QUESTIONS ON THE MATERIAL:
a – According to the passage on the correlation between women's heights and weights, what value of rho does the Spearman test give as its sample estimate?
b – Decide whether each of these statements agrees with the passage on the correlation between women's heights and weights, answering yes or no and quoting the deciding words exactly: (i) The data looked at previously were the heights and weights of men. (ii) The Spearman test was able to compute an exact p-value. (iii) The Pearson test has 2649 degrees of freedom (df).
Top of PASSAGE PROVIDED
Previously we looked at the nhanes data containing the heights and weights of men. For this problem, we will look at the nhanes data containing the heights and weights of women and perform a similar analysis. Using the nhanes-aw data from the website, find the Spearman’s rank correlation between height and weight.

nhanes_woman <- read.delim("https://s3.amazonaws.com/pbreheny-data-sets/nhanes-aw.txt")

# Plotting the data to see if theres any obvious outliers
plot(nhanes_woman$Weight~nhanes_woman$Height)

# Spearman's Rank Correlation
cor.test(nhanes_woman$Height, nhanes_woman$Weight, method = "spearman")
## Warning in cor.test.default(nhanes_woman$Height, nhanes_woman$Weight, method =
## "spearman"): Cannot compute exact p-value with ties
## 
##  Spearman's rank correlation rho
## 
## data:  nhanes_woman$Height and nhanes_woman$Weight
## S = 2169597258, p-value < 2.2e-16
## alternative hypothesis: true rho is not equal to 0
## sample estimates:
##       rho 
## 0.2996993
# For comparison, here's what we got using Pearson's correlation:
cor.test(nhanes_woman$Height, nhanes_woman$Weight, method = "pearson")
## 
##  Pearson's product-moment correlation
## 
## data:  nhanes_woman$Height and nhanes_woman$Weight
## t = 15.897, df = 2647, p-value < 2.2e-16
## alternative hypothesis: true correlation is not equal to 0
## 95 percent confidence interval:
##  0.2600585 0.3295970
## sample estimates:
##       cor 
## 0.2952187
Bottom of PASSAGE PROVIDED
Top of ENTRIES PROVIDED
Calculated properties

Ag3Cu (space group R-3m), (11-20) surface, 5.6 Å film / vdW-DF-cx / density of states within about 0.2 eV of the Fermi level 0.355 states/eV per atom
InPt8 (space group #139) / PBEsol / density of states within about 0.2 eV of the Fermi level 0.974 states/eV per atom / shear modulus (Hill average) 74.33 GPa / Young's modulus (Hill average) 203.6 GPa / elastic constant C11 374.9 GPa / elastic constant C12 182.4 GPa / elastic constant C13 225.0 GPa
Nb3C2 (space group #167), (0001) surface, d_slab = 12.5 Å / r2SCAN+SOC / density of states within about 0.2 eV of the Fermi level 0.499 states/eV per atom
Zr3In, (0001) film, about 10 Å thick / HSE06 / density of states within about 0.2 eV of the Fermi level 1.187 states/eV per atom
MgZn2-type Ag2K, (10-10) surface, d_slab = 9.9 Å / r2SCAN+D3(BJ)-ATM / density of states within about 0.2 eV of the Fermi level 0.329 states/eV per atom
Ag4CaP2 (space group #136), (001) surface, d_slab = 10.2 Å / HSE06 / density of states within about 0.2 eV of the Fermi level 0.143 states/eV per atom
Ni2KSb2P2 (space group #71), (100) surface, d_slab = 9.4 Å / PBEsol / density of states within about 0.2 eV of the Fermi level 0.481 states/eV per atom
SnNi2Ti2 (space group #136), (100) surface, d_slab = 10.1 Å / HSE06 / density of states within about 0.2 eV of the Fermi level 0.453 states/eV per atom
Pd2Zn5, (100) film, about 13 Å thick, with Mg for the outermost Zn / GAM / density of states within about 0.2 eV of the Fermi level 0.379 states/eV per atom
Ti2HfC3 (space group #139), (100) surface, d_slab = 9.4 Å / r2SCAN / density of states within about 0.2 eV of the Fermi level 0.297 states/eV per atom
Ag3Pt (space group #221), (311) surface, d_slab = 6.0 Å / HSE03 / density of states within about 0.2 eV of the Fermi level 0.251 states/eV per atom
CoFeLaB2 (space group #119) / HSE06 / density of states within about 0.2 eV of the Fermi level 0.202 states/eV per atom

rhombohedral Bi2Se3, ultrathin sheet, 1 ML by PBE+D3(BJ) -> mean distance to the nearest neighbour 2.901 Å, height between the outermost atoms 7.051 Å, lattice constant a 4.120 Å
Bottom of ENTRIES PROVIDED
EXERCISE RESPONSES:
a – 0.2996993

b –
(i) Yes: "Previously we looked at the nhanes data containing the heights and weights of men."
(ii) No: "Cannot compute exact p-value with ties"
(iii) No: "df = 2647"